Introduction: Convert IKEA Bar Table Into a Boardgaming Table

Tired of hosting game nights on the countertop, I decided I needed a game table. I couldn't afford the high end tables from Geek Chic, costing several thousand $$$, or even the $1400 starter model from Though it's not nearly so nice as theirs, mine is reasonably good looking, solid, and functional, and all in cost under $300. Also, when it's not game night, I can lift off the game table and have the bar table.

First, you need the Bjursta bar table from IKEA, $179:

While you're there, pick up the Dioder 4-piece light strip set for $20, if you want the table lit from within.

From the hardware store, you'll need several 2x4's, some 1x6's, some L-brackets, screws, black paint, sandpaper, and wood glue.

From the fabric store you'll need red felt, batting, sheet foam for the arm rests, and some fake leather.

Tool-wise, I recommend a table saw, router, router table, drill, measuring tape, staple gun, paintbrush, either a jigsaw or a band saw, and any power sander you can lay hands on.

A warning: The plans attached here look very exact and official. They are just guidelines! Owing to dramatic differences in actual dimensions of the wood from piece to piece (Curse me and my cheap wood-buying habits) most of my table was fit together in place with repeated test fitting and re-sizing.

Step 1: Board and Sides

I recommend downloading Sketchup and looking at the file above to show how the table comes together.

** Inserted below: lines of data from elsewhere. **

Computed values

We ran MACE-MPA-0 (machine-learned potential) on Cl2INa in No. 194 and found that its G_H is 3.87 GPa, its aggregate Young's modulus Y (VRH) is 10.50 GPa, its C11 is 11.91 GPa, its C12 is 3.85 GPa, its C13 is 11.37 GPa and its C33 is 71.26 GPa.

When Ba3La in No. 187 is calculated with SevenNet-0 (machine-learned potential), the G_H is 3.84 GPa, the aggregate Young's modulus Y (VRH) is 10.28 GPa, the C11 is 17.32 GPa, the C12 is 9.59 GPa, the C13 is 6.34 GPa and the C33 is 15.81 GPa.

When Ge2PdS4SeTe in No. 1 is calculated with rVV10, the G_H is 19.83 GPa, the aggregate Young's modulus Y (VRH) is 50.76 GPa and the Voigt-Reuss-Hill Poisson ratio ν_VRH is 0.280.

We ran DFT-PBEsol on O6PbRe2 in No. 162 (remark: doubtful) and found that its G_H is 36.06 GPa, its aggregate Young's modulus Y (VRH) is 96.29 GPa, its C11 is 199.5 GPa, its C12 is 122.1 GPa, its C13 is 70.69 GPa and its C33 is 84.09 GPa.

When CaGaIrSi in No. 160 is calculated with PET-OMAD-S (machine-learned potential), the G_H is 26.88 GPa, the aggregate Young's modulus Y (VRH) is 73.02 GPa, the C11 is 161.3 GPa, the C12 is 114.5 GPa, the C13 is 58.70 GPa and the C33 is 79.79 GPa.

We ran DFT (LDA) on As2Ca in No. 11 and found that its G_H is 27.78 GPa, its aggregate Young's modulus Y (VRH) is 71.10 GPa, its Voigt-Reuss-Hill Poisson ratio ν_VRH is 0.280, its v_L (polycrystal) is 4.281 km s⁻¹, its transverse wave speed c_T in a polycrystalline solid is 2.367 km s⁻¹ and its Debye temperature (elastic) is 283.7 K.

We ran PET-OMat-S (machine-learned potential) on CdPb2Se4Sn in No. 160 and found that its G_H is 16.23 GPa, its aggregate Young's modulus Y (VRH) is 43.70 GPa, its C11 is 65.57 GPa, its C12 is 39.09 GPa, its C13 is 37.39 GPa and its C33 is 67.92 GPa.

We ran SevenNet-l3i5 (machine-learned potential) on LiO6PbScSn in No. 146 and found that its G_H is 55.54 GPa, its aggregate Young's modulus Y (VRH) is 143.0 GPa, its C11 is 203.7 GPa, its C12 is 87.86 GPa, its C13 is 67.47 GPa and its C33 is 166.3 GPa.

When Al2Mn7 in No. 164 is calculated with PET-OMat-S (machine-learned potential), the G_H is 89.54 GPa, the aggregate Young's modulus Y (VRH) is 216.2 GPa, the C11 is 273.1 GPa, the C12 is 65.31 GPa, the C13 is 37.92 GPa and the C33 is 280.1 GPa.

When Zn5Zr in No. 65 is calculated with PET-MAD-S 1.6 (machine-learned potential), the G_H is 43.86 GPa, the aggregate Young's modulus Y (VRH) is 113.0 GPa, the Voigt-Reuss-Hill Poisson ratio ν_VRH is 0.289, the v_L (polycrystal) is 4.470 km s⁻¹, the transverse wave speed c_T in a polycrystalline solid is 2.436 km s⁻¹ and the Debye temperature (elastic) is 323.4 K.

When Ge3In4O14Si in No. 1 is calculated with DFT-PBEsol, the G_H is 51.28 GPa, the aggregate Young's modulus Y (VRH) is 135.8 GPa, the highest Gamma-point phonon wavenumber of the calculated cell is 1086 cm^-1, the Voigt-Reuss-Hill Poisson ratio ν_VRH is 0.324, the v_L (polycrystal) is 5.955 km s⁻¹ and the transverse wave speed c_T in a polycrystalline solid is 3.037 km s⁻¹.

When SrPdCl6 in R-3 is calculated with PET-MAD-S 1.6+D3(BJ) (machine-learned potential), the G_H is 11.92 GPa, the aggregate Young's modulus Y (VRH) is 31.47 GPa, the C11 is 45.90 GPa, the C12 is 19.21 GPa, the C13 is 20.99 GPa and the C33 is 48.20 GPa.

When CaPPt in No. 194 is calculated with PET-OMAD-S (machine-learned potential), the G_H is 44.21 GPa, the aggregate Young's modulus Y (VRH) is 114.8 GPa, the C11 is 219.1 GPa, the C12 is 124.7 GPa, the C13 is 40.04 GPa and the C33 is 104.6 GPa.

We ran DFT-PBEsol on In4As2PSb in I-4 and found that its G_H is 25.63 GPa, its aggregate Young's modulus Y (VRH) is 66.41 GPa, its C11 is 76.80 GPa, its C12 is 42.82 GPa, its C13 is 42.89 GPa and its C33 is 76.45 GPa.

When AgIrZn2 in I-4m2 is calculated with PET-OMat-S (machine-learned potential), the G_H is 22.48 GPa, the aggregate Young's modulus Y (VRH) is 63.96 GPa, the C11 is 156.1 GPa, the C12 is 144.0 GPa, the C13 is 119.1 GPa and the C33 is 161.9 GPa.

We ran SevenNet-0 (machine-learned potential) on AsLa2Te in No. 160 and found that its G_H is 21.07 GPa, its aggregate Young's modulus Y (VRH) is 55.48 GPa, its C11 is 70.98 GPa, its C12 is 36.13 GPa, its C13 is 38.96 GPa and its C33 is 85.16 GPa.

When Sr2SF2 in P-3m1 is calculated with DFT-PBEsol, the G_H is 33.76 GPa, the aggregate Young's modulus Y (VRH) is 85.74 GPa, the C11 is 99.55 GPa, the C12 is 37.81 GPa and the C13 is 43.88 GPa.

We ran PET-MAD-S 1.6 (machine-learned potential) on Al5AsP3Sb in No. 160 and found that its G_H is 39.70 GPa, its aggregate Young's modulus Y (VRH) is 100.2 GPa, its C11 is 126.7 GPa, its C12 is 43.72 GPa, its C13 is 36.12 GPa and its C33 is 147.6 GPa.

We ran PET-OMat-S (machine-learned potential) on AsSb3Se2Y6 in No. 5 and found that its G_H is 38.68 GPa, its aggregate Young's modulus Y (VRH) is 96.83 GPa, its highest Gamma-point phonon wavenumber of the calculated cell is 198.6 cm^-1, its mixing energy relative to Y3Sb2Se and Y3As2Se in the Immm structure is 8.653 meV atom⁻¹, its Voigt-Reuss-Hill Poisson ratio ν_VRH is 0.252 and its v_L (polycrystal) is 4.492 km s⁻¹.

We ran DFT-PBEsol on CdCu2GeS2Te2 in No. 42 and found that its G_H is 23.13 GPa, its aggregate Young's modulus Y (VRH) is 61.84 GPa, its Voigt-Reuss-Hill Poisson ratio ν_VRH is 0.337, its v_L (polycrystal) is 4.094 km s⁻¹, its transverse wave speed c_T in a polycrystalline solid is 2.030 km s⁻¹ and its Debye temperature (elastic) is 237.3 K.

We ran PET-OMat-S+D3(BJ) (machine-learned potential) on NaGeP in P3m1 and found that its G_H is 25.90 GPa, its aggregate Young's modulus Y (VRH) is 64.26 GPa, its C11 is 103.8 GPa, its C12 is 20.69 GPa, its C13 is 19.29 GPa and its C33 is 58.55 GPa.

We ran PET-OMat-S (machine-learned potential) on Al3Mg3RhSi2 in No. 189 and found that its G_H is 39.15 GPa, its aggregate Young's modulus Y (VRH) is 101.5 GPa, its C11 is 135.3 GPa, its C12 is 53.07 GPa, its C13 is 63.67 GPa and its C33 is 117.8 GPa.

When AgCd3Pt6 in No. 6 is calculated with PET-MAD-S 1.6 (machine-learned potential), the G_H is 46.99 GPa, the aggregate Young's modulus Y (VRH) is 128.2 GPa, the highest Gamma-point phonon wavenumber of the calculated cell is 206.5 cm^-1, the mixing energy relative to Pt3Ag2 and Pt3Cd2 in the R-3m structure is -6.237 meV atom⁻¹, the Voigt-Reuss-Hill Poisson ratio ν_VRH is 0.364 and the v_L (polycrystal) is 3.672 km s⁻¹.

When Mo2Nb in No. 129 is calculated with PET-MAD-S 1.6 (machine-learned potential), the G_H is 70.12 GPa, the aggregate Young's modulus Y (VRH) is 182.8 GPa, the C11 is 281.2 GPa, the C12 is 96.60 GPa, the C13 is 92.51 GPa and the C33 is 270.3 GPa.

First-principles data

According to PBE+D3(BJ), PdPbBi (I4mm) (+1% biaxial strain in the (001) plane) has a density of states at the Fermi level of 0.424 states/eV per atom, an average band velocity magnitude at E_F of 8.622 10⁵ m/s, an energy difference ΔE with respect to the unstrained lattice of 1.617 meV/atom and an average of the two in-plane principal stresses (tension taken as positive) of 1.066 GPa.

Experiment gives unstrained GaAs (F-43m) a band gap of 1.42 eV (300 K). According to LDA, zinc-blende gallium monoarsenide (F-43m) (+0.8% uniaxial strain along [110]) has a calculated E_gap of 0.37 eV.

At the MACE-MPA-0 (machine-learned potential) level, Ba2PbSn3O9 (P4/mmm) shows a c44 of 79.26 GPa, a Poisson's ratio (Voigt–Reuss–Hill average) of 0.252, a v_L (polycrystal) of 5.686 km/s, a polycrystalline transverse sound velocity of 3.274 km/s and a Debye temperature (elastic) of 444.5 K.

According to PBE, Sn3C2Ge (I-4m2) (+1% uniaxial strain along [110]) (remark: doubtful) has an electronic density of states near the Fermi level (within about 0.2 eV) of 0.087 states/eV per atom.

According to PBEsol, LaBiAl2O6 (P4_2/mcm) has a length of lattice vector a of 5.309 Å, a unit-cell edge length c of 7.619 Å, a mass per unit volume of 7.700 g/cm³, an average nearest-neighbor distance of 2.016 Å, a shortest bond length from La to its first coordination sphere of 2.472 Å and a distance from lanthanum to the furthest atom in its first coordination sphere of 2.890 Å.

According to SevenNet-l3i5 (machine-learned potential), AuNi2Sn (Ama2) (remark: without LO-TO splitting) has a highest phonon wavenumber at q = 0 (without LO–TO splitting) of 194 cm^-1.

At the MACE-MPA-0 (machine-learned potential) level, Pb4Bi2O9 (P-3m1) (remark: without LO-TO splitting) shows a highest phonon wavenumber at q = 0 (without LO–TO splitting) of 584 cm^-1.

Experiment gives ZrO2 (tetragonal, P42/nmc) a smallest direct gap of 5.87 eV (film, nanostructure, 5 nm layers in Al2O3 nanolaminate, Al2O3 absorption subtracted, optical transmission and reflection). At the GW (G₀W₀@LDA) level, tetragonal zirconium(IV) oxide (at 6 GPa) shows a calculated smallest direct gap of 5.911 eV.

According to r2SCAN+D4, GdBi (Fm-3m) (+1.6% biaxial strain in the (111) plane, other dimensions held) (remark: doubtful) has an electronic density of states near the Fermi level (within about 0.2 eV) of 0.091 states/eV per atom and a spin polarisation near the Fermi level of 57.65 %.

According to PBE, Fe6GaBi (P-6m2) (spins alternating (0001) planes) has a mass per unit volume of 9.435 g/cm³ and an average nearest-neighbor distance of 2.530 Å.

At the PBE level, chalcopyrite lithium gallium diselenide shows a c13 of 30.65 GPa, a c33 of 52.34 GPa, a c44 of 26.81 GPa, a Poisson's ratio (Voigt–Reuss–Hill average) of 0.285, a v_L (polycrystal) of 3.850 km/s and a polycrystalline transverse sound velocity of 2.111 km/s.

At the LDA level, Mo2Se3Te (P3m1) shows a lowest optical-branch frequency at the BZ center (negative for an imaginary mode) of 26.97 cm^-1.

At the PBEsol level, a freestanding sheet of TiBr3 (titanium(III) bromide) (-0.75% uniaxial strain along a shortest lattice vector) shows a magnetization M of 0.25 μB per atom.

According to GW (G₀W₀@PBE), GeSiO4 (Cmmm) has a calculated smallest direct gap of 5.551 eV.

According to revPBE, LiMnNbO4 (P4_322) has a calculated E_gap of 1.27 eV.

In experiments on unstrained Cs2AgSbCl6 (Fm-3m), the volume is 30.32 Å³/atom (213 K, diffraction). At the PBEsol+D3(BJ) level, cubic caesium silver antimony chloride (+2% biaxial strain in the (110) plane) shows an average volume per atom of 28.9 Å³/atom.

According to r2SCAN, Si2GeO6 (C2) has a shortest bond length from Ge to its first coordination sphere of 1.735 Å and a distance from germanium to the furthest atom in its first coordination sphere of 1.738 Å.

At the PBE level, BaCaHf2O6 (P4/mmm) shows a lowest optical-branch frequency at the BZ center (negative for an imaginary mode) of -126.2 cm^-1.

At the PBE level, BaPbZrSnO6 (P4mm) shows a mass per unit volume of 7.337 g/cm³, an average nearest-neighbor distance of 2.215 Å, a length of lattice vector a of 4.197 Å, a unit-cell edge length c of 8.359 Å and a first-shell ⟨d⟩ at the Sn site of 2.038 Å.

According to r2SCAN+rVV10, TiMoSe2Te2 (P-6m2) (on the lattice of WMoSe2Te2) has a calculated E_gap of 0.00 eV.

When NiAl (Pm-3m) is measured, the C44 is 116.8 GPa (single crystal) and the Poisson's ratio is 0.31 (single crystal, aggregate average of measured single-crystal constants). According to PBE, B2 NiAl (Pm-3m) has a c44 of 117.8 GPa, a Poisson's ratio (Voigt–Reuss–Hill average) of 0.307, a v_L (polycrystal) of 6.601 km/s, a polycrystalline transverse sound velocity of 3.480 km/s and a Debye temperature (elastic) of 504.2 K.

At the PBE level, KLi2AuO2 (Ama2) shows an average volume per atom of 16.0 Å³/atom.

At the mBJ level, ScBiO3 (Cm) shows a calculated E_gap of 3.41 eV.

According to PBE, ReMn5Pt2 (P4/mmm) (+3% biaxial strain in the (001) plane) (remark: doubtful) has an energy difference ΔE with respect to the unstrained lattice of 15.95 meV/atom and an average of the two in-plane principal stresses (tension taken as positive) of 4.632 GPa.

At the PBEsol level, Zn2SeTe (P3m1) shows an average electron effective mass of 0.09 m0.

According to PBE, RuNiSi4 (P4/mmm) (+3% biaxial strain in the (110) plane) has an average volume per atom of 14.6 Å³/atom.

According to r2SCAN, W7Mo (C2/m) has an electronic density of states near the Fermi level (within about 0.2 eV) of 0.423 states/eV per atom.

At the r2SCAN level, KCaZrBiO6 (F-43m) (on the lattice of KCaZrNbO6) shows a calculated smallest direct gap of 2.974 eV.

According to r2SCAN, CeAsS (P4/nmm) (remark: doubtful: it includes the strain energy of another functional's geometry) has a formation energy from the elements of -1.78 eV per atom.

According to PBE, GaAl2PAs2 (Imm2) has a length of lattice vector a of 4.005 Å, a unit-cell edge length b of 12.00 Å, a unit-cell edge length c of 5.655 Å, a mass per unit volume of 3.721 g/cm³ and an average nearest-neighbor distance of 2.418 Å.

According to PBE+D3(BJ), Na2H2OSe (Pm) has an average electron effective mass of 0.35 m0.

According to PBEsol, Hf4ZrS10 (C2/m) has an electronic density of states near the Fermi level (within about 0.4 eV) of 0.225 states/eV per atom.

Basically it's a square of plywood covered in felt, sitting in slots routered into 1x6' boards that wrap around it, and topped off with an arm rest made of 2x4's that are covered in padding and fake leather.

I recommend the following build order:

  1. Assemble the IKEA table.
  2. Measure your 1x6" boards to fit around the table, with a 1/4" space to spare on all sides so they can slide over the top easily.
  3. Assemble this with L brackets but no glue yet. If you want it to look nicer, router recessed pockets for the brackets so they won't show once it's covered in felt.
  4. Once you have the boards cut and assembled to fit in a complete square, measure off this the size of the actual game board, so that it can sit in a groove routered halfway through the 1x6's. Test that the board fits in this groove with a bit of wiggle to allow for the eventual felt.
  5. If you want your table lit, router a space for the light strip and its cable.
  6. Paint the outside of your side walls.
  7. Felting! Take apart your build first.
    1. Spray glue to cover the game board. Lay down batting.
    2. Smooth felt on top of this and flip board over.
    3. Spray glue where felt will attach to back side of board, and glue felt down.
    4. For side walls, I used only felt, no batting. Spray glue it, stick the felt down.
  8. Reassemble your build and test that it all still fits together.

Step 2: Arm Rest

See the Sketchup file and the pictures attached here.

  1. Cut the 2x4's to length.
  2. Router like mad.
  3. Drill holes from below to allow it to attach to the sides.
  4. Paint the inner edge.
  5. Assemble on top of your game board / side walls piece.
  6. Upholster! I absolutely stink at this and have no tips to offer, other than you might want to outsource it. I did it myself, and think I'll do it again since it looks so crappy.

Step 3: Lights

If you've gone with the light option, the IKEA set works well mounted to the bottom of the bar table. When you need to move the game table top, just be certain to unplug the four light cables first!